Closed nadestin closed 8 years ago
@nadestin I looked at the test which you provided, and I think you misunderstand the meaning of ACID. ACID properties work if an implementation does not have errors. But what you do, you break implementation by bytecode manipulation and you claim that if the code in database implementation has errors this erroneous code should still support ACID properties does not matter how it changed. @lvca I think that test which breaks database code to simulate error can not be treated as a critical bug. Obviously, ACID properties are implemented by code and we can not guarantee that if I break this code we will still have valid ACID properties.

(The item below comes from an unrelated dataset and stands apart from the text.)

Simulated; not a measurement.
{"formula": "C14H24Cl12MnN8Nb6", "space_group": "Fm-3m", "property": "lattice thermal conductivity", "of": {"temperature_K": 600}, "method": {"name": "the phonons' Boltzmann equation with three-phonon, four-phonon and isotope scattering but none by spins, and wave-like tunnelling between branches, on forces from r²SCAN+rVV10", "program": "The DFT code, phono3py 4.13 and FourPhonon 1.3, with our own scripts for the force constants", "known_error": "In our tests near 300 K, some in PBEsol, crystals that were too anharmonic for this method or had imaginary modes came out at 0.3 to 4 times the measured value."}, "notes": ["The forces are those of the ferromagnetic state that was calculated, at 0 K. Heat that the spins carry is left out, and so is their scattering of phonons. That scattering would lower the lattice's part, above all where the spins are disordered. In our test at 300 K, MnF₂, MnO and MnTe, and NiO and Fe₂O₃ with a U, came out at 0.7 to 1.4 times their measured conductivities, but Cr₂O₃ at 3.4 times.", "An element's sites are numbered in the order in which the structure lists them.", "Wavevectors q are in the reciprocal axes of the conventional cell.", "The remaining notes are on the crystal's structure and ground state.", "Without a U, the gap in r²SCAN+rVV10 of a compound with moments on an open d shell can be several times too narrow.", "r²SCAN+rVV10 can choose the wrong magnetic order, or give one to a crystal that really has none."], "caution": "Some of these results are doubtful; see the notes after them.", "structure": {"cell": {"a": 15.365}, "sites": [["Mn", "4a", 0, 0, 0], ["Nb", "24e", 0.3654, 0, 0], ["C", "24e", 0.219, 0, 0], ["C", "32f", 0.1938, 0.1938, 0.1938], ["N", "8c", 0.25, 0.25, 0.25], ["N", "24e", 0.1435, 0, 0], ["H", "96k", 0.1533, 0.1533, 0.2355], ["Cl", "48i", 0.5, 0.1593, 0.1593]], "relaxed_in": "r²SCAN+rVV10", "starting_structure": "a measured one from the Crystallography Open Database"}, "values": {"conductivity_W_per_m_K": null}, "ground_state": {"method": "r²SCAN+rVV10", "program": "dft", "energy_above_hull_meV_per_atom": 258, "magnetic_order": "ferromagnetic", "kind_of_order_is_decided_in_this_method": false}, "notes_on_the_results": {"notes": ["The conductivity isn't settled, since the calculation gives its phonons a mean width of 42.8% of their frequencies, counting none as over 100%, which is too wide for the method, whose limit is 8%. That width may be the method's error, since the crystal has stiff bonds, with phonons up to 3171 cm⁻¹, and where such bonds swing, as in a molecular ion, this method can overstate four-phonon scattering. Without four-phonon scattering, whose calculated rates are unsure once they are so high, the mean width would be 3.9%. The fitted force constants give no imaginary phonon.", "The solution itself came to 1.92 W/(m K), as a mean over directions. That and the figures below may be far off, and count as no values. In our tests, crystals that were too anharmonic mostly came out at 0.4 to 0.9 times their measured conductivities, but CuI at 4 times. The force constants were fitted to the forces in 22 randomly displaced supercells, with Born charges found by perturbation theory with PBEsol+U, on the crystal as relaxed in that, with a U of 3.9 eV on Mn.", "The heat capacity is 2.11 MJ/(m³ K). In displacements as large as classical thermal motion's, the cubic forces are 21% of the harmonic ones. The strongest bonds set that figure, which says little of a loosely held atom. Over all the modes, most of which carry little heat, the phonons' widths are on average 42.8% of their frequencies, and would be 3.9% without four-phonon scattering. Four-phonon collisions make 53% of the scattering of those that carry the heat.", "Half of the heat is carried by phonons below 25 cm⁻¹, and nine tenths below 91, in a spectrum that reaches 3171 and whose widest gap runs from 2210 to 3065. Half is carried by free paths of over 4.3 nm, in modes that hold 0.23% of the heat capacity. Half is carried by phonons that are faster than 2.3 km/s, and half by those that live longer than 2.2 ps. These medians follow whichever modes still carry the heat, so more scattering can raise them.", "By frequency, in steps of 20 cm⁻¹ from zero, the shares of the heat are 44, 39, 6, 0, 1, 2, 1, 1, 1 and 3%, with 3% above 200. By branch, counted from the lowest at each wavevector, the first 6 carry 33, 41, 5, 3, 2 and 5%, and the other 189 together 11%.", "These are the 8 modes with the largest shares of the heat on this mesh of 125 wavevectors, each with its number of equivalent wavevectors, its frequency, speed and lifetime, and their joint share: branch 2 at q = (1/5, 1/5, 1/5), ×8, 19 cm⁻¹, 2.3 km/s, 6.4 ps, 20.2%; branch 1 at q = (1/5, 1/5, 1/5), ×8, 19 cm⁻¹, 2.3 km/s, 6.4 ps, 20.2%; branch 2 at q = (3/5, 1/5, 1/5), ×24, 29 cm⁻¹, 2.3 km/s, 2.4 ps, 15.7%; branch 1 at q = (3/5, 1/5, 1/5), ×24, 25 cm⁻¹, 1.8 km/s, 1.7 ps, 6.5%; branch 2 at q = (2/5, 2/5, 0), ×12, 31 cm⁻¹, 1.6 km/s, 1.4 ps, 2.5%; branch 6 at q = (2/5, 0, 0), ×6, 38 cm⁻¹, 3.1 km/s, 0.56 ps, 2.3%; branch 1 at q = (3/5, 3/5, 1/5), ×24, 33 cm⁻¹, 1.5 km/s, 0.81 ps, 2.0%; branch 3 at q = (1/5, 1/5, 1/5), ×8, 29 cm⁻¹, 3.6 km/s, 0.24 ps, 1.8%. The modes nearest Γ also stand for the longer waves that the mesh misses, so their shares, and those of the lowest frequencies, depend on the mesh. The four-phonon rates are sampled at random, so the lifetime and share of a mode that is scattered mostly that way can be far off.", "It would be 13% higher without four-phonon scattering, the same with one isotope of each element, and the same by relaxation times. Tunnelling between modes gives 95% of it, or 1.8 W/(m K), which is left out of the shares of the heat above. In grains of 100 nm, whose walls scatter every phonon, it is 1.92 W/(m K), or 100% as much. That includes 1.8 W/(m K) of tunnelling, which was calculated again with the walls' scattering added to the modes' widths. Of the heat in those grains, tunnelling aside, half is carried below 29 cm⁻¹ and nine tenths below 109, and the lowest three branches carry 77%. Tunnelling isn't calculated again for the mean values without four-phonon scattering and with one isotope of each element, but is held at 1.8 W/(m K).", "By the fitted force constants, the lowest optical mode at Γ is 25 cm⁻¹, with 35% of its kinetic energy on Cl, 28% on N (28% on N2), 21% on Nb and 15% on C (14% on C1); and the lowest mode of the waves that double the cell, at X, is 27 cm⁻¹, moving the atoms mostly across the wavevector, with 47% of its kinetic energy on Nb and 32% on Cl. Under 40 cm⁻¹ the fit can be off by tens of cm⁻¹, and can hide a weak instability. A mode can be low because its atoms are heavy, so these shares needn't show which atom is held most loosely.", "At 600 K its phonons are strongly damped. Heat then also shifts their frequencies, which is left out, and can change the value by a third or more. The widths and the four-phonon share may be too high, and the conductivity too low, since the crystal has stiff bonds, with phonons up to 3171 cm⁻¹, and where such bonds swing, as in a molecular ion, this method can overstate four-phonon scattering. Hydrogen's zero-point motion is large, and its effect on the force constants is left out. In our test, r²SCAN gave LiH 1.5 times its measured conductivity, and NaH 3 times a pressed pellet's.", "A separate calculation of its harmonic spectrum, by frozen waves, found no imaginary mode at its own wavevectors.", "The remaining notes are on the crystal's structure and ground state.", "The magnetic order is undecided, since the lowest states are too close to rank with confidence. The spins lie 10.9 Å or more apart and hardly couple, so they would be paramagnetic at all but the lowest temperatures."]}, "run_times": {"this_property": ["Drawing of randomly displaced supercells: 4 s on 4 vCPUs (AMD EPYC).", "r²SCAN+rVV10 single point, 26 runs (spin-polarised): from 50 s (260 atoms, 2 k-points) to 4.3 min (325 atoms, 6 k-points) on 16 vCPUs (AMD EPYC), summing to 44 min.", "PBEsol+U single point (65 atoms, 16 k-points, spin-polarised): 19 s on 4 vCPUs (AMD EPYC).", "PBEsol+U relaxation, 2 runs (65 atoms, spin-polarised): 15 s (4×4×4 k-mesh, 2 steps) and 21 s (16 k-points, 7 steps) on 16 vCPUs (AMD EPYC).", "PBEsol+U single point with band energies, 2 runs (65 atoms, 4×4×4 k-mesh, spin-polarised): 16 s (bands at 8 k-points) and 20 s (bands at 6 k-points) on 16 vCPUs (AMD EPYC).", "PBEsol+U DFPT permittivity and Born charges with their ground state (65 atoms, 3×3×3 k-mesh, further k-points of its own for the field's response, spin-polarised): 58 s on 16 vCPUs (AMD EPYC).", "phono3py and FourPhonon, phonon Boltzmann transport with three-phonon scattering and randomly sampled four-phonon processes, after a fit of force constants to given forces (65 atoms, 125 three-phonon q-points): 8.6 min on 16 vCPUs (AMD EPYC).", "Together these used 15 vCPU-hours."]}}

@nadestin you throw NPE in .OByteBufferPool.acquireDirect() do you have argumentation why this code should throw NPE ? let suppose that in any RDBMS code which is responsible for rollback of data intentionally changed does it mean that rollback still should work ? Obviously, if you violate any data constraints and a system will throw exception data will be restored to initial point of view. but it does not mean that if we break infrastructure code as we wish , code (and ACID properties are implemented by code) still should work.
@nadestin I propose you to, for example, throw NPE on a cluster or on index manipulation methods if you want to emulate such behavior but I am sure that infrastructure properties work if and only if infrastructure code works correctly.
@nadestin why a NullPointerException from the com.orientechnologies.common.directmemory.OByteBufferPool.acquireDirect() ? Is it what you had in the OrientDB logs?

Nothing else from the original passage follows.